Define Storage Mappings

Add a storage object to any node that should expose directories:
{
  "id": "lab-gpu-0",
  "ip": "10.40.0.10",
  "storage": {
    "datasets": "/opt/grid/datasets",
    "notebooks": "/opt/grid/notebooks",
    "code": "/home/robotics/projects"
  }
}
Each key becomes a mount name. GRID uses it to create two bind mounts inside the containers:
  • /workspace/<mount_name> in the grid_core container
  • /mnt/<mount_name> in the simulator container (for example /mnt/datasets)
The values must be absolute paths on the remote host. Ensure the GRID user has read (and when appropriate write) permissions to those directories.

Apply Changes

  1. Update ~/.grid/resource_config.json on the CLI machine.
  2. Restart the CLI (grid) so it reloads the configuration.
  3. Re-run init on the target node.
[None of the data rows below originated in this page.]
3.010952], [7.154716, 4.015074, 4.192965], [3.56805, 6.452705, 13.000881], [1.779691, 8.037436, 12.504231], [1.777846, 5.613966, 11.595297], [3.569548, 7.258185, 10.7566], [7.146457, 4.846239, 10.032012], [1.764211, 6.458542, 9.21023], [3.571253, 8.069381, 8.413054], [7.148472, 5.636371, 7.618061], [1.783985, 7.286575, 6.80582], [1.867374, 4.861152, 6.106869], [7.150729, 6.594938, 5.368169]]}, "relaxed_by_dft_angstrom": {"symbols": ["Cu", "Cu", "Cu", "Cu", "Cu", "Cu", "Cu", "Cu", "Cu", "Cu", "Cu", "Cu", "Cu", "Cu", "Cu", "Cu", "Cu", "Cu", "Cu", "Cu", "Cu", "Cu", "Cu", "Cu", "Cu", "Cu", "Cu", "Cu", "Cu", "Cu", "Cu", "Cu", "Cu", "Cu", "Cu", "Cu", "Cu", "Cu", "Cu", "Cu", "Cu", "Cu", "Cu", "Cu", "Cu", "Cu", "Cu", "Cu", "Cu", "Cu", "Cu", "Cu", "Cu", "Cu", "Cu", "Cu", "Cu", "Cu", "Cu", "Cu", "Cu", "Cu", "Cu", "Cu", "Cu", "Cu", "Cu", "Cu", "Cu", "Cu", "Cu", "Cu", "Cu", "Cu", "Cu", "Cu", "K", "Cu", "Cu", "Cu", "Cu", "Cu", "Cu", "Cu", "Cu", "Cu", "Cu", "Cu"], "cell": [[7.1536, 0.0, 0.0], [0.0, 7.997968, 0.0], [1.758593, 0.866447, 18.300013]], "positions": [[3.564604, 0.919586, 14.136619], [5.347066, 2.479637, 15.252813], [3.557608, 4.076023, 15.750964], [3.550029, 1.652165, 16.6597], [5.344837, 3.300093, 17.478241], [7.162358, 0.039668, -0.003468], [1.797267, 1.613803, 0.732892], [3.58369, 3.261383, 1.491859], [3.582368, 0.726848, 2.392752], [1.973966, 2.366068, 3.022663], [1.814761, 8.017955, 4.191057], [5.353598, 2.447007, 13.014398], [3.56792, 4.037735, 12.498373], [3.570865, 1.601598, 11.611265], [5.35881, 3.254368, 10.78492], [1.779183, 0.839498, 10.035932], [3.571187, 2.441518, 9.242754], [5.36537, 4.05029, 8.456096], [1.784547, 1.640949, 7.661239], [3.572584, 3.277727, 6.897405], [3.574159, 0.746486, 5.979758], [1.959084, 2.380366, 5.373407], [5.35247, 4.928456, 14.124629], [7.13621, 6.497864, 15.249817], [5.347418, 8.077739, 15.795383], [5.346396, 5.64967, 16.636487], [7.159865, 7.316721, 17.500759], [1.792987, 4.017278, -0.106187], [3.584602, 5.658748, 0.661123], [5.370052, 7.267379, 1.579921], [5.287893, 4.84073, 2.24745], [3.58393, 6.381724, 3.045403], [3.578296, 4.046563, 4.19157], [7.145227, 6.450956, 13.002642], [5.354216, 8.033953, 12.497454], [5.358566, 5.61239, 11.599892], [7.146109, 7.263603, 10.759464], [3.570559, 4.843452, 10.044357], [5.378382, 6.458704, 9.213564], [7.1485, 8.062397, 8.373134], [3.572105, 5.690031, 7.714986], [5.359348, 7.285807, 6.806032], [5.275445, 4.863785, 6.118495], [3.573432, 6.402849, 5.333415], [7.138324, 0.922637, 14.141094], [1.769519, 2.482699, 15.235378], [7.137178, 4.075637, 15.753073], [7.141708, 1.652235, 16.661467], [1.76873, 3.289969, 17.458392], [3.585766, 0.039317, -0.053688], [5.37254, 1.615952, 0.733565], [7.161872, 3.215243, 1.477947], [7.158867, 0.94616, 2.500308], [5.190163, 2.365619, 3.023479], [5.341595, 8.018042, 4.192105], [1.782338, 2.446985, 13.001367], [7.143862, 4.037469, 12.49911], [7.143045, 1.599951, 11.624224], [1.780008, 3.255512, 10.778561], [5.36041, 0.838049, 10.035026], [7.146745, 2.4268, 9.263796], [1.777261, 4.051401, 8.454494], [5.359543, 1.639679, 7.660597], [7.149125, 3.230995, 6.916912], [7.151139, 0.958007, 5.886955], [5.189485, 2.381146, 5.373784], [1.774117, 4.930941, 14.123923], [3.557465, 6.497738, 15.249468], [1.770481, 8.084181, 15.789307], [1.768978, 5.655677, 16.646517], [3.530201, 7.317733, 17.499962], [5.378777, 4.017333, -0.105329], [7.162129, 5.607618, 0.764587], [1.797783, 7.266409, 1.579698], [1.87921, 4.840689, 2.250091], [7.159535, 6.597173, 3.010311], [7.154692, 4.041706, 4.193581], [3.566638, 6.448818, 13.002065], [1.780031, 8.033815, 12.49563], [1.778342, 5.610239, 11.597968], [3.569407, 7.254675, 10.758996], [7.14573, 4.847214, 10.036175], [1.762897, 6.458751, 9.213427], [3.571198, 8.069123, 8.412242], [7.148494, 5.638237, 7.618985], [1.786695, 7.287083, 6.805604], [1.871154, 4.864652, 6.119143], [7.151171, 6.61278, 5.369994]]}}, {"cell": "clean Σ9(221) tilt boundary", "dft_version": "0.2.0", "k_mesh": [4, 4, 2], "energy_eV": -636592.3994712739, "stress_GPa": [[0.9708, -0.0, -0.0], [-0.0, -0.3315, -0.0619], [-0.0, -0.0619, -0.0917]], "total_site_moment_bohr_magnetons": 0.0, "start_made_by": "relaxation in the learned potential PET-OMat", "start_angstrom": {"symbols": ["Cu", "Cu", "Cu", "Cu", "Cu", "Cu", "Cu", "Cu", "Cu", "Cu", "Cu", "Cu", "Cu", "Cu", "Cu", "Cu", "Cu", "Cu", "Cu", "Cu", "Cu", "Cu", "Cu", "Cu", "Cu", "Cu", "Cu", "Cu", "Cu", "Cu", "Cu", "Cu", "Cu", "Cu", "Cu", "Cu", "Cu", "Cu", "Cu", "Cu", "Cu", "Cu", "Cu", "Cu", "Cu", "Cu", "Cu", "Cu", "Cu", "Cu", "Cu", "Cu", "Cu", "Cu", "Cu", "Cu", "Cu", "Cu", "Cu", "Cu", "Cu", "Cu", "Cu", "Cu", "Cu", "Cu", "Cu", "Cu", "Cu", "Cu", "Cu", "Cu", "Cu", "Cu", "Cu", "Cu", "Cu", "Cu", "Cu", "Cu", "Cu", "Cu", "Cu", "Cu", "Cu", "Cu", "Cu", "Cu", "Cu", "Cu", "Cu", "Cu", "Cu", "Cu", "Cu", "Cu"], "cell": [[7.587539, -0.0, -0.0], [-0.0, 7.587539, -0.0], [-0.0, 2.402721, 19.598203]], "positions": [[5.68812, 9.375625, 15.15162], [6.95271, 3.921961, 15.783178], [5.68812, 6.052104, 16.300645], [6.95271, 8.132839, 16.919518], [5.68812, 2.650113, 17.546011], [6.95271, 4.77967, 18.116128], [5.68812, 6.873918, 18.711357], [6.95271, 8.972831, 19.317715], [0.629761, 1.107482, 0.306869], [1.894351, 3.206395, 0.913228], [0.629761, 5.300643, 1.508456], [1.894351, 7.430201, 2.078573], [0.629761, 1.947474, 2.705067], [1.894351, 4.02821, 3.323939], [0.629761, 6.158352, 3.841406], [1.894351, 0.704688, 4.472964], [6.95271, 7.332763, 14.467547], [6.95271, 3.095107, 13.490438], [5.68812, 5.159107, 13.942937], [0.629761, 6.926762, 12.363475], [6.95271, 8.973816, 11.868933], [0.629761, 3.618457, 11.425226], [6.95271, 5.651525, 10.679329], [0.629761, 7.741264, 10.023437], [6.95271, 2.33905, 9.601147], [0.629761, 4.428788, 8.945255], [6.95271, 6.461857, 8.199358], [0.629761, 1.106497, 7.755652], [6.95271, 3.153552, 7.26111], [1.894351, 4.921206, 5.681647], [0.629761, 6.985206, 6.134146], [0.629761, 2.74755, 5.157038], [0.629761, 9.375625, 15.15162], [1.894351, 3.921961, 15.783178], [0.629761, 6.052104, 16.300645], [1.894351, 8.132839, 16.919518], [0.629761, 2.650113, 17.546011], [1.894351, 4.77967, 18.116128], [0.629761, 6.873918, 18.711357], [1.894351, 8.972831, 19.317715], [3.15894, 1.107482, 0.306869], [4.42353, 3.206395, 0.913228], [3.15894, 5.300643, 1.508456], [4.42353, 7.430201, 2.078573], [3.15894, 1.947474, 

{"r²SCAN+rVV10": [-11.2, -10.0, -9.2], "rev-vdW-DF2": [-13.9, -12.2, -11.0], "optB88-vdW": [-9.0, -8.2, -7.7], "HSE06-D3(BJ)": [-12.6, -11.2, -10.2], "ωB97M-V": [-9.4, -8.6, -8.0], "spread": [4.9, 4.0, 3.3]}}, {"equation": "[C₂H₃O₂]* + HfCp(NMe₂)₃ → NMe₂* + [C₂H₃O₂]Hf(C₅H₅)(NMe₂)₂, where the inhibitor's group is in square brackets", "note": "A constrained structure stands in for its transition state, so its rate is rough.", "vibrations": "estimated", "over_its_transition_state_from_the_bound_molecule": {"log10_prefactor_per_second_at_250_C": 10.3, "log10_rate_constant_per_second": {"r²SCAN+rVV10": [-9.7, -5.9, -3.3], "rev-vdW-DF2": [-9.4, -5.6, -3.1], "optB88-vdW": [-9.8, -6.0, -3.3], "HSE06-D3(BJ)": [-10.7, -6.7, -3.9], "ωB97M-V": [-8.4, -4.8, -2.4], "spread": [2.3, 1.9, 1.5]}}, "log10_rate_per_site_per_second_if_it_were_the_only_reaction": {"r²SCAN+rVV10": [-14.9, -13.0, -11.7], "rev-vdW-DF2": [-17.1, -14.8, -13.2], "optB88-vdW": [-12.4, -11.0, -10.0], "HSE06-D3(BJ)": [-16.0, -13.9, -12.5], "ωB97M-V": [-11.5, -10.3, -9.4], "spread": [5.6, 4.5, 3.8]}}]}}, "run_times": ["annealing of the layer with the learned potential PET-MAD and D3(BJ), 2 runs (121 to 125 atoms): 413 to 1,062 s each on 16 vCPUs (AMD EPYC).", "search for the precursor's poses on the layer with the learned potential PET-MAD and D3(BJ), 2 runs (159 to 163 atoms): 1,068 to 1,135 s each on 16 vCPUs (AMD EPYC).", "search for the precursor's reaction in the layer with the learned potential PET-MAD and D3(BJ), 4 runs (159 to 163 atoms): 4,003 to 5,172 s each on 16 vCPUs (AMD EPYC).", "r²SCAN+rVV10 relaxation of a molecule in the DFT code, with the learned potential PET-MAD choosing the steps, 3 runs (36 to 38 atoms): 79 to 228 s each on 16 vCPUs (AMD EPYC, Intel Xeon).", "r²SCAN+rVV10 single point of a molecule in the DFT code, with a search for lower electronic states, 3 runs (36 to 38 atoms): 49 to 85 s each on 16 vCPUs (AMD EPYC).", "r²SCAN+rVV10 relaxation, with the learned potential PET-MAD choosing the steps, 22 runs (121 to 163 atoms): 20 to 127 s each on 16 vCPUs (AMD EPYC, Intel Xeon).", "anneals by molecular dynamics, and relaxations with a learned potential, and not DFT, 6 runs (159 to 163 atoms): 43 to 163 s each on one shared H100.", "r²SCAN+rVV10 single point, with a search for lower electronic states, 16 runs (121 to 163 atoms): 57 to 170 s each on 16 vCPUs (AMD EPYC, Intel Xeon).", "r²SCAN+rVV10 search for a saddle in the DFT code, with the learned potential PET-MAD choosing the steps, 6 runs (159 to 163 atoms): 148 to 664 s each on 16 vCPUs (AMD EPYC).", "r²SCAN+rVV10 relaxation of a molecule in the DFT code, with the learned potential PET-MAD choosing the steps (10 atoms): 20 s on 8 vCPUs (AMD EPYC).", "r²SCAN+rVV10 single point of a molecule in the DFT code, with a search for lower electronic states (10 atoms): 21 s on 8 vCPUs (AMD EPYC).", "rev-vdW-DF2 single point, with a search for lower electronic states, 2 runs (121 to 125 atoms): 44 to 50 s each on 16 vCPUs (AMD EPYC).", "optB88-vdW single point, with a search for lower electronic states, 2 runs (121 to 125 atoms): 48 to 49 s each on 16 vCPUs (AMD EPYC, Intel Xeon).", "HSE06-D3(BJ) single point, with a search for lower electronic states (125 atoms): 14 s on one H200.", "ωB97M-V single point, with a search for lower electronic states (125 atoms): 32 s on one H100.", "rev-vdW-DF2 single point of a molecule in the DFT code, with a search for lower electronic states, 3 runs (36 to 38 atoms): 27 to 53 s each on 16 vCPUs (AMD EPYC).", "optB88-vdW single point of a molecule in the DFT code, with a search for lower electronic states, 3 runs (36 to 38 atoms): 33 to 51 s each on 16 vCPUs (AMD EPYC).", "HSE06-D3(BJ) single point of a molecule in the DFT code, with a search for lower electronic states, 3 runs (36 to 38 atoms): 13 to 17 s each on one H200.", "ωB97M-V single point of a molecule in the DFT code, with a search for lower electronic states, 3 runs (36 to 38 atoms): 25 to 43 s each on one H200.", "rev-vdW-DF2 single point of a molecule in the DFT code, with a search for lower electronic states (10 atoms): 14 s on 8 vCPUs (AMD EPYC).", "optB88-vdW single point of a molecule in the DFT code, with a search for lower electronic states (10 atoms): 15 s on 8 vCPUs (AMD EPYC).", "HSE06-D3(BJ) single point of a molecule in the DFT code, with a search for lower electronic states (10 atoms): 18 s on 8 vCPUs (AMD EPYC).", "ωB97M-V single point of a molecule in the DFT code, with a search for lower electronic states (10 atoms): 42 s on 8 vCPUs (AMD EPYC).", "rev-vdW-DF2 single points on 7 structures in the DFT code, with a search for lower electronic states, 2 runs (159 to 163 atoms): 487 to 589 s each on 16 vCPUs (AMD EPYC).", "optB88-vdW single points on 7 structures in the DFT code, with a search for lower electronic states, 2 runs (159 to 163 atoms): 444 to 453 s each on 16 vCPUs (AMD EPYC).", "HSE06-D3(BJ) single points on 7 structures in the DFT code, with a search for lower electronic states, 2 runs (159 to 163 atoms): 88 to 106 s each on one H200.", "ωB97M-V single points on 7 structures in the DFT code, with a search for lower electronic states, 2 runs (159 to 163 atoms): 188 to 192 s each on one H200.", "HSE06-D3(BJ) single point, with a search for lower electronic states (121 atoms): 15 s on one H100.", "ωB97M-V single point, with a search for lower electronic states (121 atoms): 34 s on one H200.", "r²SCAN+rVV10 force constants by finite differences in the DFT code, 5 runs (38 to 159 atoms): 214 to 1,675 s each on 16 vCPUs (AMD EPYC, Intel Xeon)."]}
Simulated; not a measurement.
{"title": "First ligand exchange, on amorphous SiO₂ with 4.1 OH per nm²: SiMe₃(NEt₂) binds at O–H and loses NEt₂ as HNEt₂", "sort": "first ligand exchange", "process": "Steps of this sort occur in an inhibitor's adsorption for area-selective deposition. These molecules and this surface are one of many combinations that were calculated for comparison, and need not be a working process.", "equation": "O–H* + SiMe₃(NEt₂) → O–SiMe₃* + HNEt₂", "notation": "A star marks what is bound to the surface. Me is methyl and NEt₂ is diethylamido.", "surface": "amorphous SiO₂ with 4.1 OH per nm²", "molecules": ["SiMe₃(NEt₂), (diethylamino)trimethylsilane", "HNEt₂, diethylamine"], "series": [{"series": "on several surfaces: SiMe₃(NEt₂) binds at X–H and loses NEt₂ as HNEt₂", "what_changes": "the surface", "here": "amorphous SiO₂ with 4.1 OH per nm²"}, {"series": "on amorphous SiO₂ with 4.1 OH per nm²: SiMe₃L binds at O–H and loses L as HL", "what_changes": "the ligand L", "here": "NEt₂"}, {"series": "on amorphous SiO₂ with 4.1 OH per nm²: a precursor of Si binds at O–H and loses NEt₂ as HNEt₂", "what_changes": "the rest of the precursor", "here": "SiMe₃(NEt₂)"}, {"series": "on amorphous SiO₂ with 4.1 OH per nm²: SiMe₃(NEt₂) binds at O–H and loses L as HL", "what_changes": "which ligand L reacts", "here": "NEt₂"}], "method": {"slab": "The slab was cut from a glass that the learned potential PET-MAD-S 1.6 quenched from the melt, and that r²SCAN+rVV10 relaxed to zero stress. Its lower part is held, and the cut bonds there are capped with H or OH. That potential chose which silanols to condense, and annealed the top, and r²SCAN+rVV10 then chose among several forms. This is one patch of 1.5 nm² of one glass, whose sites differ from each other and from other patches'. It has strained small rings, and hollows about 5 Å deep. For this record DFT relaxed all but the 34 held atoms of the slab's 101 (Si₂₉H₁₂O₆₀), in a periodic cell of 12.05 by 12.04 Å at 91° (1.45 nm²) that is 27.5 Å high.", "dft": "Plane-wave PAW DFT in our DFT code, with a cutoff of 540 eV (around which the plane waves fade out), the Γ point alone, Gaussian smearing of 0.01 eV and a dipole correction. Each gas is one molecule in a box, at the same cutoff. Structures were converged on r²SCAN+rVV10's own forces, to 0.03 eV/Å unless a doubt says otherwise, by our optimiser, in which a learned potential only chooses the next point. Each energy is then a single point with a search for lower electronic states, magnetic ones included. The values in HSE06-D3(BJ), rev-vdW-DF2, RPBE and ωB97M-V are such single points on r²SCAN+rVV10's structures, and not those methods' own minima or saddles. RPBE has no dispersion term, so can put a state that dispersion binds, as it does a large adsorbed molecule, far too high.", "search": "Paths were searched with the potential PET-MAD (PET-MAD-S 1.6, learned from r²SCAN without spin), with D3(BJ) added. From 7 choices of reacting atoms it relaxed 224 poses with the bonds half made, tried to climb from 33 of them to saddles, and drove the bonds from 20 other starts, and found 22 paths, repeats included. The choices were of these sorts: at an OH bonded to one Si, with that group's own hydrogen; at an OH bonded to one Si, whose proton is passed on by an OH bonded to one Si. A second learned potential made 184 further searches for saddles and relaxed 200 poses of the adsorbed gas. The path that is given began as the second potential's proposal. 5 of the lowest paths were then tried in DFT. The record gives one that runs downhill from the gas if there is one, and otherwise the lowest, preferring those without side reactions. Each saddle has a negative curvature in DFT, and was followed down on both sides. A lower path, or another reaction altogether, may exist. Any barrier between the gas and the path's start wasn't searched for in DFT.", "clusters": "A value “on a cluster” is the slab's in ωB97M-V, plus the named method's less ωB97M-V's on C7H23NOSi2, which is cut from each structure around the reacting atoms, with H on its 3 cut bonds. A gas is its own cluster. Those runs are our DFT code's, all-electron and scalar-relativistic, with the functionals in x2c-TZVPPall with added diffuse functions, and with no counterpoise correction. CCSD(T) is on restricted Hartree–Fock orbitals, with a frozen core and frozen natural orbitals, in x2c-TZVPPall, and MP2 adds the step to x2c-QZVPPall with diffuse functions, without extrapolating. Whatever the cluster leaves out, such as most of a molecule's binding by dispersion, stays the hybrid's. As a test of the cut, the change from r²SCAN+rVV10 to ωB97M-V in the reaction energy differs by 0.02 eV between cluster and slab, or 2% of that value.", "zero_point_terms": "They are harmonic, from the vibrations of 10 atoms at and around the reacting bonds, with all the others held.", "warnings": "The optimiser's points go through the program's interface for dynamics, which can warn of a trajectory's energy whenever the search jumps to an unrelated structure. A real change of electronic state at a given structure shows against its single point, and is then listed as a doubt."}, "known_errors": ["This sort of step missed our check against measurements. Against 4 measured apparent activation energies, of silanes with silica's OH and of water with Al–CH₃, with zero-point terms added, r²SCAN+rVV10 was off by 0.27 eV on average (31% of their mean size), and too low in 2. On the same structures the error was 0.26 eV (30%) in HSE06-D3(BJ), 0.28 eV (33%) in rev-vdW-DF2, 0.48 eV (56%) in RPBE. Of 5 differences over 0.3 eV between those cases, r²SCAN+rVV10 had the right sign in 3, and was off by 0.45 eV (55%) on average. One reference was measured in supercritical CO₂, and one is our slope through two measured rates. No barrier of a metal precursor, or on a nitride, was checked. As a rough test of energies, one molecule's ligand exchanges in r²SCAN+rVV10 released this share of a whole cycle's measured heat, which includes the film's condensation: 72% for Al₂O₃.", "In 97 random steps of this kind, searched with one potential, a second search with twice the tries found a path more than 0.1 eV lower, or one with no barrier, in 16, where barriers averaged 0.9 eV. Three slower ones hadn't ended, and neither search can find a mechanism that wasn't among its routes.", "On our structures, mostly of non-metals, VASP's single points repeated 133 of r²SCAN+rVV10's barriers to 0.008 eV on average (1% of their mean size), and 159 reaction energies to 0.012 eV (1%). A finer k-mesh moved such values by under 0.01 eV on average (under 1%), and by 0.17 eV at most.", "Energies are electronic ones, extrapolated to no smearing, with no zero-point, thermal or entropy terms and no spin–orbit coupling. They hold for this slab and coverage, and the slab's size wasn't varied for this case."], "doubts": ["Some of these results are doubtful; see the notes after them."], "reacting_bonds": {"site_and_mechanism": "at an OH bonded to one Si, with that group's own hydrogen", "bonds_to_form": ["H99–N117", "Si102–O98"], "bonds_to_break": ["O98–H99"], "bonds_free_to_break_or_stay": ["Si102–N117"]}, "outcome": "One saddle was found on the path.", "values": [{"quantity": "barrier, for a later part of the step", "definition": "The energy of the saddle less that of the path's start.", "eV": {"r²SCAN+rVV10": 0.61, "CCSD(T) on a cluster": 0.54, "HSE06-D3(BJ)": 0.64, "rev-vdW-DF2": 0.69, "RPBE": 0.87, "ωB97M-V": 0.54}, "agreement": "The slab's 4 methods with dispersion span 0.15 eV, or 25% of r²SCAN+rVV10's value.", "zero_point_term_to_add_eV": {"r²SCAN+rVV10": 0.01}}, {"quantity": "saddle's energy from the gas, for a later part of the step", "definition": "The energy of the saddle less that of the reactants apart. It's negative where the saddle lies below the gas's level.", "eV": {"r²SCAN+rVV10": -0.66, "CCSD(T) on a cluster": -0.67, "HSE06-D3(BJ)": -0.68, "rev-vdW-DF2": -0.6, "RPBE": 0.73, "ωB97M-V": -0.68}, "agreement": "The slab's 4 methods with dispersion agree on the sign, and span 0.08 eV, or 12% of r²SCAN+rVV10's value. RPBE, without dispersion, has the opposite sign to r²SCAN+rVV10.", "zero_point_term_to_add_eV": {"r²SCAN+rVV10": 0.05}}, {"quantity": "reverse barrier", "definition": "The energy of the saddle less that of the path's end.", "eV": {"r²SCAN+rVV10": 0.91, "CCSD(T) on a cluster": 0.94, "HSE06-D3(BJ)": 0.99, "rev-vdW-DF2": 0.86, "RPBE": 1.07, "ωB97M-V": 0.93}, "agreement": "The slab's 4 methods with dispersion span 0.13 eV, or 14% of r²SCAN+rVV10's value.", "zero_point_term_to_add_eV": {"r²SCAN+rVV10": -0.01}}, {"quantity": "largest rise", "definition": "Each method's own largest rise from one state to a later one, between the reactants and the products, among the states that it calculated. In r²SCAN+rVV10 it's from the path's start to the saddle.", "eV": {"r²SCAN+rVV10": 0.61, "CCSD(T) on a cluster": 0.61, "HSE06-D3(BJ)": 0.64, "rev-vdW-DF2": 0.69, "RPBE": 0.87, "ωB97M-V": 0.62}, "agreement": "The slab's 4 methods with dispersion span 0.08 eV, or 13% of r²SCAN+rVV10's value.", "zero_point_term_to_add_eV": {"r²SCAN+rVV10": 0.01}}, {"quantity": "adsorption energy", "definition": "The energy of the adsorbed complex less that of the reactants apart. It's negative where the gas binds, before it reacts. Only places near the reacting sites were searched.", "eV": {"r²SCAN+rVV10": -1.04, "CCSD(T) on a cluster": -1.03, "HSE06-D3(BJ)": -1.1, "rev-vdW-DF2": -0.97, "RPBE": 0.11, "ωB97M-V": -1.02}, "agreement": "The slab's 4 methods with dispersion agree on the sign, and span 0.13 eV, or 13% of r²SCAN+rVV10's value. RPBE, without dispersion, has the opposite sign to r²SCAN+rVV10.", "zero_point_term_to_add_eV": {"r²SCAN+rVV10": 0.02}}, {"quantity": "reaction energy", "definition": "The energy of the products apart less that of the reactants apart. It's negative where the step releases energy. The surface after was relaxed from this path's end, and may not be in its lowest form.", "eV": {"r²SCAN+rVV10": -1.03, "CCSD(T) on a cluster": -1.0, "HSE06-D3(BJ)": -1.03, "rev-vdW-DF2": -0.95, "RPBE": -0.86, "ωB97M-V": -1.0}, "agreement": "The slab's 4 methods with dispersion agree on the sign, and span 0.08 eV, or 8% of r²SCAN+rVV10's value. RPBE, without dispersion, has the same sign as r²SCAN+rVV10.", "zero_point_term_to_add_eV": {"r²SCAN+rVV10": 0.06}}, {"quantity": "reaction energy to the lowest product found", "definition": "The same equation's energy, to the lowest product of a separate search over sites and conformers, which a learned potential proposed and DFT relaxed. No path to that product was calculated. This case's series take this value. Its route or site: at an OH bonded to one Si, with that group's own hydrogen. In it O92 is bonded to Si71 and Si102; Si102 is bonded to O92, C107, C103 and C111.", "eV": {"r²SCAN+rVV10":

GRID rewrites the Docker Compose volumes each time it brings the stack up, so new mounts take effect on the next initialisation.
You can confirm the mapping with docker inspect grid_core on the remote host or by opening the notebook (open nb @node) and listing the /workspace directory.

Tips & Good Practices

  • Keep mount names short and descriptive (datasets, logs, notebooks).
  • Use read-only mounts for immutable datasets by updating the Docker Compose file on the remote host if your security model requires it.
  • Remove a mount by deleting the key from storage; the next init regenerates the configuration without it.
Once your storage is in place, your sessions can read and write content just as if the data lived locally on the node.